This allows $\delta$ to be a factor reflecting distinguishability of conditional states and allows for non-asymptotic computations to proceed for the redundancy (it removes the transcendental form of the equations). I will not use this in what follows.

The approach to the plateau and the redundancy (to within $\delta$) have simple asymptotic results regardless of quantity used to compute them. The decay exponent to the plateau, $\xi$, of some information theoretic quantity $\mathcal{X}\left(\mathcal{F}\right)$, such as Equations (19) and (20), or Equation (16), is

$$\xi =-\underset{{}^{♯}\mathcal{F}\to \infty }{lim}\frac{1}{{}^{♯}\mathcal{F}}ln\left[H_{\mathcal{S}}-\mathcal{X}\left(\mathcal{F}\right)\right].$$

(24)

For the pure, homogeneous c-maybe model, all three decay to the plateau with exponent

$$\xi =-ln{\left|\gamma \right|}^2.$$

(25)

That is universality in a nutshell.
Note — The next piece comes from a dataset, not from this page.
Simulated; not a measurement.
{"material": "amorphous SiO₂/largely crystalline HfO₂ with an oxide layer of 75% Pm and 25% Pb", "family": "dipole layers between amorphous silica and largely crystalline hafnia", "design": {"dopant": "Pm", "codopant": "Pb", "share": 25}, "added_cations_1e14_per_cm2": {"Pb": 1.81, "Pm": 5.44}, "method": "Learned potentials made this structure. NEP89 quenched the two films, and PET-MAD relaxed them, and then, with every mass set to 25 u, melted the middle of the stack at 5000 K, held it at 3200 K for 4.5 ps, cooled it to 1400 K in 9 ps and then to 100 K, and relaxed it. r²SCAN in our DFT code at 500 eV (PAW, Γ point, dipole correction) then relaxed it for up to 12 steps, towards 0.12 eV/Å. Atoms tagged 0 stayed where the potentials put them, and those tagged 2 moved as one body. The undoped stacks' and crystalline oxides' values were calculated beforehand in our DFT code, with the same PAW files. A threshold shift is the vacuum step of a blank, which is the same stack with a layer of HfO₂, less this stack's. The learned potential is poor for open 4f shells, so it melted La in place of Pm, and only the DFT relaxation tells the two apart. There Pm is trivalent, with its 4f electrons held in the core, so their levels are left out of the gap.", "check_against_measurements": "This method missed its check: for six elements, differences between mean shifts were 0.32 V off, where 0.25 was allowed and predicting no change gives 0.44. That supports a large change's direction, and not its size. The other quantities are unchecked. No measured shift was compared for Pb. No measured shift was compared for Pm.", "limits": "There is no silicon channel, gate metal or fixed charge, and the layer was put at the interface by hand. The potentials have no explicit long-range electrostatics. PET-MAD's energies favour large dipoles more than r²SCAN's do, so it probably exaggerates differences between layers. The slab's free faces can set its gap. The melt's height is fixed by an assumed volume for each oxide, which the added thickness mostly repeats.", "note": "This is one small glass. Its step scatters from glass to glass by 0.6 to 1.2 V, depending on the layer, so only the mean of many is a prediction. A state's shares are as our DFT code divides it among the atoms, and another division would give other shares.", "caution": "Some of these results are doubtful; see the notes after them.", "zero_of_the_shifts": "The blank only adds HfO₂ to HfO₂, which should shift nothing, yet its vacuum step lies 0.26 ± 0.05 V from that of the stack with no layer, for an unknown cause. So the zero of these shifts is unsure by about that much, and those from the blank were mostly more negative than the measured ones.", "threshold_shift_of_all_cells_V": {"mean": -0.621, "standard_error": 0.069, "cells": 128, "mean_from_the_stack_with_no_layer": -0.356}, "r2SCAN": {"vacuum_step_hafnia_less_silica_eV": -1.499, "slab_gap_eV": 3.648, "highest_filled_state_shares": {"Si": 0.05, "O": 0.95, "Hf": 0.0, "Pb": 0.0, "Pm": 0.0}, "lowest_empty_state_shares": {"Si": 0.02, "O": 0.45, "Hf": 0.08, "Pb": 0.0, "Pm": 0.45}, "threshold_shift_V": -0.027, "largest_force_left_eV_per_angstrom": 1.307, "dopants": {"Pb": {"effective_coordination_number": 3.79, "oxygen_bond_angstrom": 2.392, "share_of_its_oxygens_on_Si": 0.78, "share_of_its_oxygens_on_Hf": 0.11}, "Pm": {"effective_coordination_number": 5.76, "oxygen_bond_angstrom": 2.373, "share_of_its_oxygens_on_Si": 0.48, "share_of_its_oxygens_on_Hf": 0.52}}, "Si_O_Si_bridges": 44, "oxygens_on_one_Si": 10, "O_O_bonds": 0}, "structure_from_the_learned_potentials": {"cell_angstrom": [10.5, 10.5, 30.0], "elements": "Si Si O O Si O Si O Si Si O O O O O O Si O O Si O O Si O O O O O Si O O O O Si O O Si Si O O Si O Si Si O O Si Si O O O O O O Si O O O O O O O Si O O Si O Si Si O O Si O O O Hf Hf O Hf Hf O Hf Hf O O O O O O Hf O O O O O O O O O Hf Hf O O O Hf Hf O O O Hf O O O O Hf O Hf O O Hf Hf O Hf Hf Hf Hf O O O O O Hf O Hf O O O O O Hf O O O Hf O Pb Pm O O Pb Pm O O O O Pm Pm O O Pm O Pm O", "tags": "1010111100011110001000011011000000011001111000111010100111000110000100011122122211121221221112212221211211121222212111221211212111222211212111221111111111111111111", "positions_angstrom": [[2.111, 0.847, 14.167], [3.743, 7.962, 6.466], [7.864, 1.168, 14.94], [6.683, 7.696, 8.362], [0.224, 2.869, 12.543], [1.266, 7.847, 9.816], [7.246, 10.044, 11.97], [2.709, 5.663, 9.588], [7.82, 4.75, 7.52], [2.595, 2.684, 7.796], [5.491, 1.182, 6.633], [3.857, 8.756, 11.327], [4.676, 6.882, 12.935], [7.186, 1.099, 12.432], [6.751, 9.922, 10.404], [7.615, 5.301, 9.038], [2.109, 6.927, 8.776], [10.08, 1.79, 8.632], [6.037, 7.019, 10.732], [6.416, 6.373, 9.246], [4.412, 10.348, 8.595], [3.906, 3.559, 8.115], [4.159, 0.345, 7.058], [8.658, 9.479, 12.651], [6.163, 9.005, 12.661], [9.396, 4.462, 7.356], [6.723, 3.393, 13.716], [4.592, 0.694, 11.021], [6.806, 7.455, 6.75], [1.114, 6.364, 7.644], [6.284, 1.548, 9.129], [2.072, 2.208, 9.232], [2.573, 7.153, 5.614], [4.028, 4.717, 9.236], [5.128, 5.672, 8.583], [0.16, 2.182, 11.097], [10.296, 8.624, 9.765], [6.64, 1.864, 7.564], [7.368, 5.939, 6.494], [3.188, 0.156, 13.132], [9.341, 7.918, 12.531], [1.222, 1.972, 13.482], [1.267, 8.794, 15.598], [9.496, 8.738, 6.822], [3.752, 9.564, 6.166], [1.523, 3.654, 7.122], [3.282, 10.321, 11.522], [0.735, 1.256, 9.858], [4.447, 4.246, 10.722], [0.493, 5.216, 5.426], [1.161, 10.139, 14.7], [6.892, 3.44, 7.287], [0.297, 7.543, 13.116], [9.544, 8.254, 8.383], [1.056, 6.641, 6.052], [0.814, 4.379, 12.631], [9.393, 7.846, 10.907], [1.984, 0.302, 10.795], [3.296, 7.754, 8.031], [2.926, 1.389, 6.905], [8.011, 1.134, 7.166], [8.318, 7.072, 13.55], [7.775, 2.129, 13.623], [10.473, 7.84, 5.869], [5.292, 7.533, 6.134], [9.605, 1.288, 7.138], [10.063, 10.273, 6.756], [5.509, 0.304, 9.74], [0.107, 3.94, 6.418], [7.954, 8.522, 6.28], [10.096, 2.412, 6.03], [5.206, 7.926, 11.838], [3.283, 2.263, 20.821], [0.642, 3.945, 18.959], [1.912, 4.061, 22.756], [8.631, 0.56, 24.138], [1.941, 2.266, 19.4], [4.63, 7.565, 22.563], [3.385, 0.562, 24.148], [6.046, 2.311, 23.038], [5.055, 8.688, 16.073], [4.492, 7.476, 20.411], [9.695, 3.936, 20.351], [9.882, 4.064, 22.552], [8.679, 2.12, 20.061], [9.881, 0.562, 22.556], [4.681, 2.315, 24.514], [5.82, 9.233, 20.91], [4.63, 0.565, 22.56], [0.798, 5.812, 23.038], [7.715, 6.102, 16.377], [5.786, 0.31, 18.882], [8.355, 4.601, 19.064], [9.879, 7.563, 22.553], [1.911, 7.564, 22.758], [0.568, 2.308, 20.955], [9.929, 2.314, 24.512], [7.489, 9.313, 24.562], [7.488, 5.808, 24.567], [7.06, 9.135, 19.16], [6.045, 9.312, 23.04], [8.277, 7.314, 19.2], [0.611, 9.292, 20.874], [2.238, 2.312, 24.574], [1.907, 9.313, 19.095], [9.831, 0.575, 20.485], [5.8, 7.553, 18.775], [2.239, 9.312, 24.573], [2.935, 1.531, 15.382], [3.383, 7.562, 24.15], [7.16, 0.562, 22.746], [4.631, 4.069, 22.562], [1.91, 0.562, 22.76], [0.18, 5.798, 20.799], [0.798, 2.311, 23.042], [5.785, 2.36, 20.737], [1.819, 5.724, 18.986], [5.72, 5.832, 20.942], [9.93, 9.308, 24.512], [8.634, 7.558, 24.139], [9.823, 7.67, 20.412], [7.487, 2.309, 24.561], [4.51, 0.56, 20.449], [7.04, 5.935, 18.24], [0.797, 9.311, 23.041], [3.668, 7.355, 16.636], [7.161, 4.062, 22.748], [10.219, 8.335, 15.852], [3.828, 4.616, 14.033], [3.313, 9.302, 20.544], [7.157, 7.56, 22.754], [3.383, 4.061, 24.149], [9.929, 5.809, 24.509], [8.634, 4.059, 24.137], [3.149, 0.662, 18.771], [0.709, 7.564, 18.961], [4.68, 5.812, 24.524], [0.642, 0.565, 18.962], [2.237, 5.812, 24.569], [4.572, 4.096, 20.379], [3.246, 7.606, 18.663], [2.128, 9.208, 16.972], [4.682, 9.314, 24.519], [6.043, 5.809, 23.046], [9.225, 2.766, 13.222], [9.827, 6.172, 15.147], [3.645, 3.839, 16.268], [7.838, 9.927, 17.522], [5.749, 4.4, 18.709], [4.56, 2.934, 12.475], [6.163, 5.69, 14.338], [10.403, 10.213, 9.893], [8.597, 9.502, 20.422], [3.198, 5.782, 20.47], [4.95, 5.861, 16.331], [6.969, 2.4, 18.392], [2.32, 6.102, 12.777], [5.336, 2.341, 16.8], [2.287, 7.61, 15.057], [4.424, 0.274, 16.706], [3.144, 3.794, 18.772], [8.04, 9.45, 15.403], [2.265, 5.731, 17.073]]}, "structure_after_r2SCAN": {"cell_angstrom": [10.5, 10.5, 30.0], "elements": "Si Si O O Si O Si O Si Si O O O O O O Si O O Si O O Si O O O O O Si O O O O Si O O Si Si O O Si O Si Si O O Si Si O O O O O O Si O O O O O O O Si O O Si O Si Si O O Si O O O Hf Hf O Hf Hf O Hf Hf O O O O O O Hf O O O O O O O O O Hf Hf O O O Hf Hf O O O Hf O O O O Hf O Hf O O Hf Hf O Hf Hf Hf Hf O O O O O Hf O Hf O O O O O Hf O O O Hf O Pb Pm O O Pb Pm O O O O Pm Pm O O Pm O Pm O", "tags": "1010111100011110001000011011000000011001111000111010100111000110000100011122122211121221221112212221211211121222212111221211212111222211212111221111111111111111111", "positions_angstrom": [[1.861, 0.514, 14.089], [3.743, 7.962, 6.466], [8.318, 1.433, 15.203], [6.683, 7.696, 8.362], [0.182, 2.737, 12.501], [1.268, 7.829, 9.812], [7.207, 9.908, 12.092], [2.698, 5.657, 9.594], [7.82, 4.75, 7.52], [2.595, 2.684, 7.796], [5.491, 1.182, 6.633], [3.76, 8.602, 11.299], [4.67, 6.66, 12.81], [7.25, 0.896, 12.766], [6.872, 9.976, 10.469], [7.615, 5.301, 9.038], [2.109, 6.927, 8.776], [10.08, 1.79, 8.632], [6.032, 7.01, 10.707], [6.416, 6.373, 9.246], [4.412, 10.348, 8.595], [3.906, 3.559, 8.115], [4.159, 0.345, 7.058], [8.56, 9.239, 12.815], [6.002, 8.946, 12.63], [9.396, 4.462, 7.356], [6.73, 3.269, 13.752], [4.625, 0.472, 11.02], [6.806, 7.455, 6.75], [1.114, 6.364, 7.644], [6.284, 1.548, 9.129], [2.072, 2.208, 9.232], [2.573, 7.153, 5.614], [4.028, 4.717, 9.236], [5.128, 5.672, 8.583], [0.109, 2.091, 11.058], [10.309, 8.609, 9.75], [6.64, 1.864, 7.564], [7.368, 5.939, 6.494], [3.163, 0.013, 13.158], [9.309, 7.72, 12.434], [0.966, 1.666, 13.467], [1.194, 7.967, 14.566], [9.496, 8.738, 6.822], [3.752, 9.564, 6.166], [1.523, 3.654, 7.122], [3.269, 10.18, 11.504], [0.745, 1.23, 9.831], [4.331, 4.283, 10.75], [0.493, 5.216, 5.426], [0.926, 9.662, 14.204], [6.892, 3.44, 7.287], [0.312, 7.551, 12.964], [9.544, 8.254, 8.383], [1.056, 6.641, 6.052], [0.85, 4.182, 12.593], [9.346, 7.861, 10.829], [2.019, 0.304, 10.812], [3.296, 7.754, 8.031], [2.926, 1.389, 6.905], [8.011, 1.134, 7.166], [8.373, 6.615, 13.149], [7.861, 2.122, 13.77], [10.473, 7.84, 5.869], [5.292, 7.533, 6.134], [9.605, 1.288, 7.138], [10.063, 10.273, 6.756], [5.57, 0.236, 9.73], [0.107, 3.94, 6.418], [7.954, 8.522, 6.28], [10.096, 2.412, 6.03], [5.126, 7.819, 11.829], [3.18, 1.253, 19.61], [0.525, 2.931, 17.79], [1.852, 3.024, 21.621], [8.572, -0.477, 23.003], [1.817, 1.226, 18.128], [4.571, 6.528, 21.428], [3.325, -0.475, 23.012], [5.986, 1.274, 21.902], [5.037, 7.786, 15.284], [4.38, 6.467, 19.333], [9.636, 2.906, 19.262], [9.823, 3.027, 21.417], [8.549, 1.18, 19.124], [9.822, -0.474, 21.421], [4.621, 1.278, 23.379], [5.763, 8.3, 19.833], [4.571, -0.471, 21.425], [0.739, 4.775, 21.903], [7.871, 5.172, 15.685], [5.681, -0.725, 17.712], [8.197, 3.622, 18.149], [9.82, 6.526, 21.418], [1.852, 6.527, 21.623], [0.521, 1.194, 19.75], [9.87, 1.278, 23.377], [7.43, 8.276, 23.427], [7.429, 4.771, 23.432], [7.033, 8.219, 18.293], [5.986, 8.275, 21.905], [8.203, 6.425, 18.127], [0.53, 8.311, 19.706], [2.179, 1.275, 23.438], [1.85, 8.294, 18.02], [9.624, -0.474, 19.227], [5.761, 6.666, 17.862], [2.18, 8.276, 23.437], [2.45, 0.997, 15.495], [3.324, 6.525, 23.014], [7.101, -0.475, 21.611], [4.571, 3.032, 21.427], [1.851, -0.475, 21.624], [0.163, 4.765, 19.704], [0.739, 1.275, 21.906], [5.701, 1.295, 19.661], [1.748, 4.692, 17.909], [5.696, 4.779, 19.77], [9.871, 8.271, 23.377], [8.575, 6.521, 23.004], [9.773, 6.645, 19.317], [7.428, 1.272, 23.426], [4.413, -0.422, 19.332], [6.849, 4.947, 17.353], [0.738, 8.274, 21.906], [3.597, 6.497, 15.665], [7.102, 3.025, 21.612], [10.315, 7.663, 15.459], [3.901, 4.188, 13.584], [3.24, 8.282, 19.512], [7.098, 6.523, 21.619], [3.324, 3.025, 23.014], [9.87, 4.772, 23.374], [8.574, 3.022, 23.002], [3.056, -0.425, 17.74], [0.645, 6.52, 17.861], [4.621, 4.776, 23.389], [0.487, -0.472, 17.672], [2.178, 4.776, 23.434], [4.486, 3.03, 19.281], [3.154, 6.638, 17.646], [2.229, 8.294, 15.908], [4.623, 8.278, 23.383], [5.984, 4.773, 21.91], [9.175, 2.833, 13.122], [9.936, 5.396, 14.705], [4.114, 3.066, 15.678], [8.33, 9.674, 17.346], [5.624, 3.219, 17.58], [4.918, 2.712, 12.286], [6.387, 5.564, 13.968], [10.481, 10.19, 9.834], [8.489, 8.379, 19.665], [3.149, 4.769, 19.392], [5.166, 5.115, 15.848], [7.006, 1.321, 17.333], [2.651, 5.487, 12.214], [5.461, 1.199, 15.573], [2.302, 6.859, 14.062], [4.33, -0.673, 15.721], [3.033, 2.844, 17.73], [9.311, 9.758, 15.333], [2.286, 4.804, 16.034]]}, "notes_on_the_results": {"known_limit": "Where our DFT code holds a lanthanide's 4f shell in the core, it uses pslibrary's PAW files with an added f projector. That projector was set by agreement with VASP, so a repeat in VASP isn't wholly independent. "}, "run_times": ["melt and quench of 2 cells with the learned potential PET-MAD, 64 runs (163 atoms): 2,333 to 4,987 s each on 4 vCPUs (AMD EPYC, Intel Xeon).", "r²SCAN relaxation in our DFT code, 128 runs (163 atoms): 156 to 1,598 s each on 16 vCPUs (AMD EPYC, Intel Xeon).", "HSE06 single point in our DFT code, 4 runs (163 atoms): 1,265 to 1,348 s each on 16 vCPUs (AMD EPYC, Intel Xeon)."]}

Moreover, the exponent is the leading order of the redundancy,

$$R_{\delta }\simeq {}^{♯}\mathcal{E}\frac{\xi }{ln1/\delta }={}^{♯}\mathcal{E}\frac{ln{\left|\gamma \right|}^2}{ln\delta }.$$

(26)

This is the essence of the QCB: The exponent—the quantum Chernoff information, ${\xi }_{QCB}$, or its inhomogeneous counterpart, ${\overline{\xi }}_{QCB}$—controls the redundancy, see Refs. [16,19] for additional discussion and results. For the pure c-maybe model, this exponent is the same whether using Equations (19) and (20), or Equation (16). The quantum mutual information also yields the same decay and redundancy in the good decoherence limit, as it is the same as $\chi (\check{\mathcal{S}}:\mathcal{F})$ from Equation (19). In order to apply Equation (24) for the quantum mutual information, one needs ${}^{♯}\mathcal{E}\to \infty$. As already mentioned previously, though, this will entail good decoherence provided some finite interaction between $\mathcal{S}$ and $\mathcal{E}$ components has taken place. In the end, all the information theoretic quantities provide the same decay and redundancy, which the asymptotic calculation, Equation (24), makes apparent in a non-empirical manner.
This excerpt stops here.